What the task asks: According to the patch thread on L3Bank MMIO reads, what will a MMIO read into L3Bank range return if the MCR packet control register is programmed to point to a disabled bank pair?

Extracted text:
Re: [Intel-gfx] [PATCH v5 2/2] drm/i915: Implement WaProgramMgsrForL3BankSpecificMmioReads

2018-03-28 Thread Zhang, Yunwei



On 3/28/2018 2:39 AM, Tvrtko Ursulin wrote:


On 27/03/2018 23:14, Yunwei Zhang wrote:

L3Bank could be fused off in hardware for debug purpose, and it
is possible that subslice is enabled while its corresponding L3Bank 
pairs

are disabled. In such case, if MCR packet control register(0xFDC) is
programed to point to a disabled bank pair, a MMIO read into L3Bank 
range

will return 0 instead of correct values.

However, this is not going to be the case in any production silicon.
Therefore, we only check at initialization and issue a warning should
this really happen.

References: HSDES#1405586840

v2:
  - use fls instead of find_last_bit (Chris)
  - use is_power_of_2() instead of counting bit set (Chris)
v3:
  - rebase on latest tip
v5:
  - Added references (Mika)
  - Move local variable into scope where they are used (Ursulin)
  - use a new local variable to reduce long line of code (Ursulin)

Entries supplied:

DFT results

According to hybrid DFT (HSE06), hexagonal Zr2Nb in P6/mmm, hexagonal has a wavenumber of the lowest-lying optical phonon at the Brillouin zone centre (negative if imaginary) of 70.44 cm^-1.
According to Stillinger-Weber (force field), rhombohedral Zn3Cd4S5Te2 in R3m, rhombohedral has a wavenumber of the lowest-lying optical phonon at the Brillouin zone centre (negative if imaginary) of 29.73 cm^-1.
At the hybrid DFT (HSE06) level, orthorhombic Al2In2NSb3 in Amm2, orthorhombic shows a wavenumber of the lowest-lying optical phonon at the Brillouin zone centre (negative if imaginary) of -60.87 cm^-1.
At the hybrid DFT (HSE06) level, monoclinic Cd2MgSeSTe in Cm, monoclinic ((001) biaxial strain, ε_∥ = +3%, ε_⊥ = 0) shows a wavenumber of the lowest-lying optical phonon at the Brillouin zone centre (negative if imaginary) of 52.50 cm^-1.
r2SCAN predicts that Si-site As in FeB-type TiSi (space group Pnma, #62) (1 of 16 replaced) has a DOS within ~0.4 eV of EF of 0.388 states/eV per atom.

Computed values

formula  symmetry  system  functional  vacuum work function [eV]
Hf2Ni2Zn3  C2/m  (001) surface, 11.6 Å film  PBEsol  4.18
Pd8Al  -  (001)-oriented film, about 8 Å thick  HSE06  4.97
Sc4Rh2CoPd(10-10) slab  R-3m, no. 166  5.2 Å film  r2SCAN  3.44
Hf2TaSe4Te2  C2/m, no. 12  atomically thin sheet, 1 layer  r2SCAN+D3(BJ)  4.81
Ag2Cu7(100) slab  C2/m, no. 12  20.8 Å film  PBEsol  4.53
BaCaZnIn(110) slab  F-43m, no. 216  5.5 Å film  HSE06  2.52
HfPt3Pd4(010) slab  Immm, no. 71  9.9 Å film  r2SCAN+SOC  4.86
Ca2CuFeO3Se(100) slab  P4/nmm, no. 129  7.6 Å film  r2SCAN  3.64
Ir2Rh  -  (001)-oriented film, about 11 Å thick, with Au for the outermost Rh  PBEsol  5.59
Ca4AuSnN2(010) slab  Amm2, no. 38  5.2 Å film  HSEsol  3.08
MgZrNi2  -  (010)-oriented film, about 10 Å thick (on the ordered crystal's own axes), with Cd for the outermost Mg  HSE06  3.90
YScAu2Ge2  P3m1  (11-20) surface, 6.5 Å film  HSE06  4.31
At the r2SCAN level, InGa3AlN5 (R3m) (-1.6% biaxial strain in the (0001) plane) shows a lowest optical phonon at the zone centre (negative if imaginary) of 67.34 cm⁻¹.
According to r2SCAN, As3Mg2SbZn4 (Cm, No. 8) (remark: doubtful: it includes the strain energy of another functional's geometry) has a formation energy of -0.35 eV/atom.
At the r2SCAN+SOC level, SeTeZn2 (R-3m, No. 166) shows a density of states within about 0.2 eV of the Fermi level of 0.273 states/eV per atom.
According to LDA, FeNiRe (P3m1, No. 156) (remark: not the ground state) has a net magnetic moment of 0.00 μB/atom.
According to PET-OMat-S (machine-learned potential), Be2Bi3Ge2P (C2, No. 5) has a formation energy of 0.16 eV/atom.
According to LDA, AgAlZr (P-6m2, No. 187) (under uniaxial strain of +0.75% in the [0001] direction) has a density of states within about 0.2 eV of the Fermi level of 0.695 states/eV per atom and a mean Fermi velocity of 3.610 10⁵ m/s.
According to r2SCAN, GaGeRb (P6_3/mmc, No. 194) has a computed smallest direct gap of 0.439 eV.
At the PET-OMat-S (machine-learned potential) level, YRhBC (P4/nmm) shows an elastic constant C44 of 41.15 GPa, a Poisson's ratio (Hill average) of 0.332, a longitudinal speed of sound in a polycrystal of 6.086 km/s, a transverse speed of sound in a polycrystal of 3.050 km/s and an elastic Debye temperature of 429.0 K.
At the TASK level, KLiO6Ta2 (Pmm2, No. 25) shows a mean electron effective mass of 0.51 m_e.
According to PBEsol, SeV (P6_3/mmc, No. 194) (under uniaxial strain of +2% in the [0001] direction) (remark: not the ground state) has a net magnetic moment of 1.00 μB/atom.
According to r2SCAN, CSiSn (Cm, No. 8) (remark: without LO-TO splitting) has a highest zone-center phonon frequency of 954 cm-1.
According to PBEsol, CGeSi4 (Cm, No. 8) (remark: without LO-TO splitting) has a highest zone-center phonon frequency of 723 cm-1.
At the r2SCAN level, CuNbNiTa (P4mm, No. 99) shows a density of states within about 0.2 eV of the Fermi level of 0.557 states/eV per atom, a mean Fermi velocity of 3.280 10⁵ m/s, a Drude plasma energy (mean over directions) of 3.781 eV, a Drude plasma energy (in the basal plane) of 4.206 eV, a Drude plasma energy (along c) of 2.741 eV and a resistivity times mean free path, ρλ (mean over directions) of 15.09 10⁻¹⁶ Ω m².
At the r2SCAN+rVV10+SOC level, BaF6Ti (Fm-3m, No. 225) (remark: doubtful) shows a mean electron effective mass of 5.44 m_e.
At the r2SCAN level, PdSi2Ti2 (Immm, No. 71) shows a volume of 14.9 Å³/atom.
At the PBEsol level, Ge4MoSi4Ti2W (C222, No. 21) shows a volume of 14.3 Å³/atom.
At the r2SCAN level, AlInNi2Pt2Ti2 (P-4m2, No. 115) (under uniaxial strain of +1% in the [001] direction) shows a volume of 14.7 Å³/atom.
At the DD-RSH-CAM level, S6SnTiZr (Cm, No. 8) ((001) plane strained biaxially by +1.6%) shows a computed band gap of 1.50 eV.
According to r2SCAN, EuCu2Sn2 (C2/m) has a density of states within about 0.2 eV of the Fermi level of 0.942 states/eV per atom, a spin polarisation near the Fermi level of 59.03 % and a largest spin moment on one atom of 6.836 μB.
According to evGW@r2SCAN, BaLaF5 (C2/c) has a computed band gap of 12.18 eV.
At the r2SCAN level, Cs2Al2N2S (C2/m) (remark: doubtful) shows a hole mass (harmonic mean over directions) of 0.978 m_e.
According to HSE06, CsH4Rb3Se4 (P1, No. 1) (under uniaxial strain of -2% in the [100] direction) has a computed smallest direct gap of 3.643 eV.
According to PBEsol, ILiMn2O6 (R3, No. 146) has a bulk modulus of 86 GPa.
At the SevenNet-l3i5 (machine-learned potential) level, MgHfPtZn (F-43m) (remark: without LO-TO splitting) shows a highest zone-center phonon frequency of 273 cm-1.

Calculated properties

| compound | case | functional | remark | C_Q (e²qQ/h) of ¹⁷O [MHz] | electric field gradient asymmetry parameter |
|---|---|---|---|---|---|
| low-density non-crystalline InGaZnO4 (mass density 5.24 g/cm³) | O atom (bonded to 3 In; 3.32 Å from the defect) at interstitial H (charge +1; as a hydroxyl; nearest metals Ga at 2.5 Å, Zn at 2.7 Å, In at 2.9 Å, Ga at 3.0 Å and In at 3.0 Å) | r²SCAN | such values missed their lab check; a learned potential made the glass | 5.50 | 0.42 |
Computed values

formula, symmetry, method, remark, alloy formation enthalpy from the I4/mmm parent compounds VAl3 and VZn3 [meV per atom]
orthorhombic V2Al5Zn, Cmmm, AM05, doubtful: it includes the strain energy of another functional's geometry, -15.96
Calculated properties

formula	case	functional	remark	barrier to hop into a neighbouring Ta vacancy [eV]	activation energy of the vacancy hop relative to Ta's own (barrier difference less binding) [eV]
Ag substituting for Ta in amorphous Ta$_{50}$Si$_{20}$N$_{30}$	average over sites	DFT-r2SCAN	not checked against measurements; a learned potential made the glass; some hops end in hardly any well; only 2 sites gave a value; sites were chosen for an easy hop of the host's atom	0.55	-1.91
Mo substituting for Ta in amorphous Ta$_{36}$Si$_{14}$N$_{50}$	average over sites	PBEsol on r²SCAN geometries	not checked against measurements; a learned potential made the glass; the electronic state varies in some hops; only 1 site gave a value; sites were chosen for an easy hop of the host's atom	1.14	0.97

formula & symmetry & case & method & surface energy [J/m2] \\
\hline
hafnium titanium zinc nitride (HfTiZnN) & Cmcm, no. 63 & (001) surface plane & r2SCAN & 1.88 \\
First-principles data

SrO2 (I4/mmm, no. 139) | HSE | highest vibration at Γ, without the longitudinal shift, in HSE06: 976 cm⁻¹ | strength of the strongest infrared line in HSE06: 588 km/mol per formula unit | strength per volume of all the infrared lines in HSE06: 20.15 km/mol per Å³ | share of the strongest infrared line in the strength of all, in HSE06: 70 % | frequency of the strongest infrared line in HSE06: 197 cm⁻¹; vs experimental value: highest zone-centre phonon = 865 cm⁻¹ (powder, Raman)
Cs4Be2SnGeTe8 (F222), (013) surface | r2SCAN+rVV10 | surface energy: 0.2 J/m²
Ba2NiTeO6 (Fm-3m, no. 225) | r2SCAN+U | bulk modulus: 135 GPa; vs experimental value: Ba2NiTeO6 (12-layer polytype, R-3m): bulk modulus = 102 GPa (powder, synchrotron XRD in diamond anvil cell)
Se5S (P2/c) | r2SCAN+rVV10 | shear modulus: 9 GPa | Young's modulus: 24 GPa
HfW2O8 (C2/c, no. 15) | r2SCANh | static dielectric constant: 15
LiCo4FeO8 (F-43m) | r2SCAN+U | largest atomic moment: 3.78 μB | magnetisation: 0.00 T | lead of parallel spins over the best other order: -21 meV per magnetic atom
Ba2Ge4Te3Se7 (R32, no. 155) | G₀W₀@r2SCAN (with r2SCAN's spin-orbit coupling added) | computed least direct gap by G0W0 with spin-orbit coupling: 1.52 eV | computed excess of the least direct gap over the band gap by G0W0 with spin-orbit coupling: 0.00 eV
MgZnP4 (P41, no. 76) | HSEsol (remark: without LO-TO splitting) | highest zone-center phonon: 494 cm⁻¹
LiSi3B2 (Cm) | r²SCAN | volume: 13 Å³ per atom
Bi9Te (R3m, no. 160) | r2SCAN+rVV10 | mean ε2 of the transitions between bands from 800 to 2500 nm: 75.1 | mean absorption of a small sphere in water from 700 to 1350 nm: 1.7 μm² per μm³ | mean absorption of a small sphere in water from 400 to 700 nm: 6.9 μm² per μm³
CaTmS2 (Fd-3m, no. 227) | r²SCAN (remark: 4f moments left out) | magnetic moment: 0.0 μB per atom
VRuIr6 (Pm-3m, no. 221) | r²SCAN | bulk modulus: 352 GPa
CaNbO2F (Pbcm, no. 57) | r²SCAN | density: 4.81 g/cm³ | cohesive energy: 6.33 eV/atom
ZrSiO4 (I41/amd, no. 141), temperature: 300 | Boltzmann equation in r2SCAN | mean lattice thermal conductivity at 300 K by the Boltzmann equation in r2SCAN: 21.07 W/(m K) | lattice thermal conductivity in its worst direction at 300 K by the Boltzmann equation in r2SCAN: 19.75 W/(m K) | ratio of the best direction's lattice thermal conductivity to the worst's at 300 K by the Boltzmann equation in r2SCAN: 1.20 | mean width of the phonons, as a share of their frequency, at 300 K by the Boltzmann equation in r2SCAN: 0.90 % | share of the lattice thermal conductivity that is tunnelling between modes at 300 K by the Boltzmann equation in r2SCAN: 2.00 %; vs experimental value: thermal conductivity = 6.1 W/(m K) (zircon, ceramic)
CdZnSb4 (P212121, no. 19) | r2SCAN+rVV10 | volume: 33 Å³ per atom
LiAg2Sb (I4/mmm, no. 139) | GGA-PBEsol | bulk modulus: 72 GPa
DFT results

Calculations on Ba5Sb2O2 in No. 123 with HSE yield a computed band gap Eg of 0.88 eV.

Computed values

Crystal  Space group  Method  Remark  Result
Ba$_{2}$YO$_{4}$  I4/mmm  SevenNet-0 (machine-learned potential)  -  elastic modulus C$_{44}$ 33.79 GPa; Voigt-Reuss-Hill Poisson ratio ν$_{VRH}$ 0.288; longitudinal wave speed c$_{L}$ in a polycrystal 5.046 km s⁻¹; transverse elastic wave velocity in the polycrystal 2.753 km s⁻¹; θ$_{D}$ from elastic constants 342.4 K
MoCu$_{3}$Al$_{2}$  P4/mmm  PET-OMat-S (machine-learned potential)  -  elastic modulus C$_{44}$ 104.6 GPa; Voigt-Reuss-Hill Poisson ratio ν$_{VRH}$ 0.359; longitudinal wave speed c$_{L}$ in a polycrystal 5.394 km s⁻¹; transverse elastic wave velocity in the polycrystal 2.528 km s⁻¹; θ$_{D}$ from elastic constants 357.8 K
Ca2BiIO6  R3  SevenNet-0 (machine-learned potential)  -  elastic modulus C$_{44}$ 27.08 GPa; Voigt-Reuss-Hill Poisson ratio ν$_{VRH}$ 0.303; longitudinal wave speed c$_{L}$ in a polycrystal 4.261 km s⁻¹; transverse elastic wave velocity in the polycrystal 2.266 km s⁻¹; θ$_{D}$ from elastic constants 297.7 K
MgAuAgIn  F-43m  PBEsol  -  elastic modulus C$_{44}$ 51.62 GPa; isotropically averaged Drude plasma energy 7.653 eV; bulk resistivity × MFP, directional mean 11.30 10⁻¹⁶ Ω m²; Voigt-Reuss-Hill Poisson ratio ν$_{VRH}$ 0.397
ScHf$_{2}$Rh$_{3}$  P4/mmm  PET-OMAD-S (machine-learned potential)  doubtful: it relaxed to a cell whose proportions differ from the given one's by over 8%  elastic modulus C$_{44}$ 58.46 GPa; Voigt-Reuss-Hill Poisson ratio ν$_{VRH}$ 0.414
VRuGe  P$\bar{6}$m2  PET-MAD-S 1.6 (machine-learned potential)  -  elastic modulus C$_{44}$ 19.56 GPa; Voigt-Reuss-Hill Poisson ratio ν$_{VRH}$ 0.390; longitudinal wave speed c$_{L}$ in a polycrystal 5.378 km s⁻¹; transverse elastic wave velocity in the polycrystal 2.286 km s⁻¹; θ$_{D}$ from elastic constants 319.6 K
Cd2HgZn3Se6  P3m1  Stillinger-Weber (force field)  -  elastic modulus C$_{44}$ 21.61 GPa; Voigt-Reuss-Hill Poisson ratio ν$_{VRH}$ 0.302; longitudinal wave speed c$_{L}$ in a polycrystal 3.992 km s⁻¹; transverse elastic wave velocity in the polycrystal 2.125 km s⁻¹; θ$_{D}$ from elastic constants 241.3 K
Sn$_{2}$GeSi$_{9}$  P3m1  GFN1-xTB (tight binding)  -  elastic modulus C$_{44}$ 24.79 GPa; Voigt-Reuss-Hill Poisson ratio ν$_{VRH}$ 0.310; Vickers hardness H$_{V}$ from an empirical formula 4.968 GPa; longitudinal wave speed c$_{L}$ in a polycrystal 6.007 km s⁻¹; transverse elastic wave velocity in the polycrystal 3.152 km s⁻¹; θ$_{D}$ from elastic constants 366.3 K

Written solution: 0 instead of correct values.